The concept goes back to Turing, 1946:

We also wish to be able to arrange for the splitting up of operations into subsidiary operations. This should be done in such a way that once we have written down how an operation is done we can use it as a subsidiary to any other operation. ... When we wish to start on a subsidiary operation we need only make a note of where we left off the major operation and then apply the first instruction of the subsidiary. When the subsidiary is over we look up the note and continue with the major operation. Each subsidiary operation can end with instructions for this recovery of the note. How is the burying and disinterring of the note to be done? There are of course many ways. One is to keep a list of these notes in one or more standard size delay lines, (1024) with the most recent last. The position of the most recent of these will be kept in a fixed TS, and this reference will be modified every time a subsidiary is started or finished...

We propose to follow Turing's simple concept in our subroutine design, as specified below.

Gas Cost Analysis

We show here how these opcodes can be used to reduce the gas costs of both ordinary subroutine calls and low-level optimizations. The savings reported here will of course be less relevant to programs that use a few large subroutines rather than being a factored than into smaller ones. The choices of gas costs for the new opcodes below do not make a large difference in this analysis, as much of the improvement is due to PUSH and SWAP operations that are no longer needed.
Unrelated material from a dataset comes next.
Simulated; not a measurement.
{"material": "amorphous In₆₅Mg₁₄Ge₁₃Zn₈ oxide", "family": "amorphous oxide semiconductors", "design": {"base": "In", "second": "Ge", "second_percent": 13, "third": "Mg", "third_percent": 14, "fourth": "Zn", "fourth_percent": 8}, "nominal_atomic_percent": {"Ge": 5.3, "In": 26.48, "Mg": 5.7, "O": 59.27, "Zn": 3.26}, "method": "One cell of this glass, which learned potentials quenched from the melt and DFT then relaxed. One cell's values scatter about the glass's. Springs kept the hot anions from pairing. So fast a quench leaves more disorder than a real glass has, and the composition may really crystallise or unmix. VASP then calculated the cells in r²SCAN+rVV10 at one k-point, without spin. A cell counts as relaxed if no force is over 0.15 eV/Å. A learned potential proposes how the ions follow a strain or a field, and directions in which it slides are pinned. That can leave one cell's modulus a fifth too high. The moduli are Voigt's averages, an upper bound. Neighbours are counted within 1.32 times the cation's usual distance to its three nearest anions, and their means are over the cations. The mean bond length averages each kind of bond's median. The formation energy is from the elements' crystals and molecules, whose runs had their own cutoff and k-meshes, with no correction. The electrons' responses are plain r²SCAN's. The spectrum is of independent electrons on a finer mesh, with the empty bands raised by HSE06's shift. Tauc's line is fitted where α is 30,000 to 200,000 per cm, and no gap is given where it ends well below the cells' lowest transitions. The index is at 633 nm, from ε∞ in a finite field, with that spectrum's dispersion.", "check_against_measurements": {"summary": "Against measurements on dense films and bulk glasses of oxides and oxynitrides, this method's mean error, and its root-mean-square error in a change, were: density 1% low and 5% (45 cases); Young's modulus 18% low and 21% (29 cases); index 1% high and 3% (34 cases); dielectric constant κ 3% low and 37% (76 cases); Tauc gap 13% low and 23% (31 cases, and 1 with no value). Over amorphous materials of all sorts, they were 1% high and 2% for 50 bond lengths, and 1% high and 13% for 53 coordination numbers. No formation energy or thermal conductivity was compared.", "properties": {"density": {"bar": "met", "least_change_taken_as_resolved": "12%"}, "Young's modulus": {"bar": "missed, with an error in a change of 21% (23% among films), against a bar of 11% and 64% for predicting no change", "least_change_taken_as_resolved": "26%"}, "refractive index": {"bar": "missed, with an error in a change of 4.1% among films, against a bar of 3.5% and 19% for predicting no change", "least_change_taken_as_resolved": "7%"}, "dielectric constant κ": {"bar": "missed, with an error in a change of 37% (45% among films), against a bar of 15% and 90% for predicting no change", "least_change_taken_as_resolved": "57%"}, "mean bond length": {"bar": "missed, with an error in a change of 2.7% among films, against a bar of 2% and 22% for predicting no change", "least_change_taken_as_resolved": "4%"}, "mean coordination number": {"bar": "missed, with an error in a change of 13% (15% among films), against a bar of 10% and 69% for predicting no change", "least_change_taken_as_resolved": "17%"}}}, "atoms_in_the_cell": {"Ge": 5, "In": 26, "Mg": 6, "O": 58, "Zn": 3}, "density_g_per_cm3": 5.99, "youngs_modulus_gpa": 98.033, "mean_coordination": 5.275, "mean_bond_length_angstrom": 2.096, "formation_energy_ev_per_atom": -1.915, "static_dielectric_constant": 12.883, "bulk_modulus_gpa": 110.438, "shear_modulus_gpa": 36.253, "hse06_gap_between_levels_at_gamma_ev": 2.137, "failures": [], "structure_from_the_learned_potential": {"cubic_cell_side_angstrom": 10.89, "positions_angstrom": {"Ge": [[5.519, 1.53, 7.367], [10.565, 2.686, 9.514], [5.789, 0.613, 0.188], [7.683, 5.906, 9.737], [0.77, 8.719, 6.193]], "In": [[10.86, 2.84, 2.146], [9.284, 8.769, 3.423], [2.893, 9.701, 10.476], [8.2, 0.775, 2.308], [2.342, 1.873, 0.303], [0.556, 5.771, 4.4], [4.663, 9.293, 2.718], [3.632, 6.549, 4.883], [1.645, 7.462, 1.636], [0.217, 4.794, 7.413], [8.457, 10.778, 8.595], [3.783, 10.209, 5.877], [10.667, 10.509, 0.172], [10.714, 7.59, 9.54], [8.032, 5.664, 5.195], [3.236, 6.934, 7.941], [6.049, 3.499, 4.47], [6.365, 6.548, 2.291], [3.171, 3.424, 6.018], [3.457, 4.555, 2.067], [1.368, 0.851, 7.664], [7.108, 3.54, 1.406], [8.567, 7.734, 7.131], [9.895, 0.541, 5.323], [9.619, 6.041, 1.67], [1.911, 1.052, 3.604]], "Mg": [[5.665, 5.198, 7.484], [1.772, 5.069, 10.426], [5.693, 9.22, 8.524], [7.847, 3.337, 7.857], [6.196, 8.199, 5.504], [7.45, 8.825, 0.345]], "O": [[5.457, 4.853, 1.388], [9.586, 3.76, 8.529], [4.736, 10.878, 7.674], [2.999, 6.189, 0.656], [1.068, 2.829, 8.375], [5.228, 7.336, 3.858], [1.293, 4.283, 5.731], [6.784, 6.642, 6.691], [8.188, 7.567, 1.903], [6.794, 7.39, 9.887], [4.04, 0.493, 0.214], [3.091, 10.364, 3.927], [9.325, 10.052, 1.748], [2.209, 2.836, 2.424], [5.572, 8.127, 1.16], [9.705, 1.209, 9.906], [4.653, 2.981, 7.874], [0.242, 6.272, 0.303], [1.933, 9.797, 6.959], [7.212, 1.519, 7.854], [5.553, 9.834, 4.6], [1.356, 6.1, 8.664], [0.915, 0.836, 1.492], [10.526, 8.403, 7.499], [1.001, 8.8, 10.75], [8.155, 5.172, 0.4], [4.138, 4.148, 4.183], [6.375, 10.713, 1.674], [9.238, 9.281, 9.942], [7.308, 4.96, 3.392], [6.846, 4.558, 8.991], [6.586, 10.38, 9.958], [6.65, 2.107, 3.096], [10.131, 0.635, 7.305], [8.18, 7.83, 4.907], [7.09, 4.021, 6.186], [7.357, 9.394, 7.394], [10.832, 7.383, 2.973], [3.882, 5.365, 6.555], [3.994, 8.445, 9.302], [2.487, 1.435, 5.923], [4.5, 5.724, 9.122], [2.372, 6.071, 3.277], [9.916, 5.862, 6.007], [1.63, 7.265, 5.737], [2.942, 9.077, 1.589], [9.1, 6.421, 8.783], [10.807, 9.554, 4.897], [6.144, 2.309, 10.823], [8.908, 2.48, 1.474], [1.662, 0.412, 9.71], [10.335, 4.648, 3.008], [8.273, 10.837, 4.252], [3.237, 3.647, 10.824], [10.864, 1.695, 3.979], [5.384, 1.727, 5.607], [4.276, 8.137, 6.424], [0.481, 3.376, 0.036]], "Zn": [[4.862, 3.853, 9.794], [6.426, 0.574, 4.452], [4.664, 6.978, 10.656]]}}, "structure_relaxed_by_dft": {"cubic_cell_side_angstrom": 10.859, "positions_angstrom": {"Ge": [[5.499, 1.512, 7.35], [10.524, 2.676, 9.516], [5.785, 0.606, 0.188], [7.653, 5.899, 9.689], [0.776, 8.712, 6.185]], "In": [[10.831, 2.857, 2.167], [9.257, 8.768, 3.419], [2.895, 9.673, 10.435], [8.192, 0.789, 2.303], [2.339, 1.861, 0.325], [0.551, 5.773, 4.403], [4.662, 9.268, 2.699], [3.634, 6.531, 4.853], [1.64, 7.449, 1.636], [0.196, 4.778, 7.408], [8.435, 10.732, 8.575], [3.779, 10.168, 5.861], [10.642, 10.468, 0.181], [10.684, 7.563, 9.515], [8.02, 5.636, 5.156], [3.216, 6.913, 7.902], [6.026, 3.481, 4.446], [6.353, 6.531, 2.252], [3.151, 3.413, 5.985], [3.442, 4.546, 2.056], [1.376, 0.862, 7.651], [7.09, 3.544, 1.394], [8.552, 7.7, 7.098], [9.845, 0.565, 5.335], [9.586, 6.041, 1.674], [1.877, 1.012, 3.592]], "Mg": [[5.636, 5.175, 7.46], [1.776, 5.053, 10.384], [5.699, 9.147, 8.506], [7.821, 3.316, 7.832], [6.19, 8.166, 5.479], [7.432, 8.805, 0.332]], "O": [[5.431, 4.843, 1.347], [9.538, 3.752, 8.536], [4.719, 10.827, 7.665], [2.983, 6.174, 0.652], [1.063, 2.838, 8.372], [5.234, 7.303, 3.828], [1.275, 4.273, 5.723], [6.764, 6.602, 6.658], [8.162, 7.575, 1.89], [6.769, 7.397, 9.802], [4.034, 0.491, 0.241], [3.068, 10.303, 3.918], [9.315, 10.036, 1.751], [2.201, 2.828, 2.448], [5.559, 8.11, 1.127], [9.667, 1.192, 9.902], [4.638, 2.97, 7.86], [0.238, 6.24, 0.306], [1.945, 9.772, 6.972], [7.202, 1.496, 7.816], [5.541, 9.793, 4.578], [1.345, 6.091, 8.635], [0.915, 0.819, 1.51], [10.497, 8.396, 7.491], [1.007, 8.77, 10.716], [8.109, 5.193, 0.403], [4.126, 4.152, 4.151], [6.378, 10.66, 1.671], [9.208, 9.235, 9.928], [7.289, 4.933, 3.354], [6.815, 4.536, 8.961], [6.577, 10.342, 9.92], [6.609, 2.097, 3.056], [10.11, 0.633, 7.312], [8.163, 7.801, 4.882], [7.094, 3.986, 6.146], [7.343, 9.36, 7.357], [10.802, 7.38, 2.976], [3.872, 5.341, 6.526], [3.978, 8.415, 9.259], [2.468, 1.427, 5.9], [4.472, 5.703, 9.089], [2.355, 6.055, 3.265], [9.886, 5.866, 6.003], [1.633, 7.253, 5.724], [2.946, 9.05, 1.579], [9.086, 6.388, 8.746], [10.787, 9.561, 4.89], [6.146, 2.303, 10.78], [8.892, 2.498, 1.464], [1.66, 0.421, 9.69], [10.264, 4.648, 3.04], [8.251, 10.808, 4.242], [3.227, 3.631, 10.808], [10.815, 1.708, 3.983], [5.345, 1.716, 5.583], [4.275, 8.101, 6.391], [0.481, 3.373, 0.065]], "Zn": [[4.857, 3.847, 9.786], [6.4, 0.569, 4.425], [4.641, 6.953, 10.622]]}}, "run_times": ["melt and quench on the learned potential PET-MAD-S 1.6 (with VASP's single points, to correct its pressure), 6 runs (98 to 99 atoms): 1,819 to 4,204 s each on 16 vCPUs (AMD EPYC, Intel Xeon).", "r²SCAN+rVV10 relaxation in VASP, 6 runs (98 to 99 atoms): 687 to 2,660 s each on 16 vCPUs (AMD EPYC, Intel Xeon).", "r²SCAN response to a field in VASP, 4 runs (98 to 99 atoms): 1,221 to 1,729 s each on 16 vCPUs (Intel Xeon).", "r²SCAN+rVV10 force constants in VASP, 4 runs (98 to 99 atoms): 1,056 to 2,374 s each on 16 vCPUs (AMD EPYC, Intel Xeon).", "r²SCAN+rVV10 elastic constants in VASP, 6 runs (98 to 99 atoms): 1,720 to 3,503 s each on 16 vCPUs (AMD EPYC, Intel Xeon).", "HSE06 levels in VASP, 4 runs (98 to 99 atoms): 175 to 390 s each on 16 vCPUs (AMD EPYC, Intel Xeon).", "r²SCAN optical spectrum in VASP, 4 runs (98 to 99 atoms): 1,021 to 2,128 s each on 16 vCPUs (AMD EPYC, Intel Xeon)."]}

Even if JUMPSUB cost the same as JUMP 8 gas rather than 5 - a simple subroutine call would still be 48% less costly versus 52%.

Simple Subroutine Call

Consider this example of calling a fairly minimal subroutine using JUMPSUB

Subroutine call, using JUMPSUB

TEST_SQUARE:
    jumpdest        ; 1 gas
    0x02            ; 3 gas
    jumpsub SQUARE  ; 5 gas
    returnsub       ; 3 gas

SQUARE:
    jumpdest        ; 1 gas
    dup1            ; 3 gas
    mul             ; 5 gas
    returnsub       ; 3 gas

Total 24 gas.

Subroutine call, using JUMP

TEST_SQUARE:
    jumpdest        ; 1 gas
    RTN_SQUARE      ; 3 gas
    0x02            ; 3 gas
    SQUARE          ; 3 gas
    jump            ; 8 gas
RTN_SQUARE:
    jumpdest        ; 1 gas
    swap1           ; 3 gas
    jump            ; 8 gas

SQUARE:
    jumpdest        ; 1 gas
    dup1            ; 3 gas
    mul             ; 5 gas
    swap1           ; 3 gas
    jump            ; 8 gas

Total: 50 gas

Using JUMPSUB saves 50 - 24 = 26 gas versus using JUMP a 52% performance improvement.

Tail Call Optimization

Of course in cases like this one we can optimize the tail call, so that the return from SQUARE actually returns from TEST_SQUARE.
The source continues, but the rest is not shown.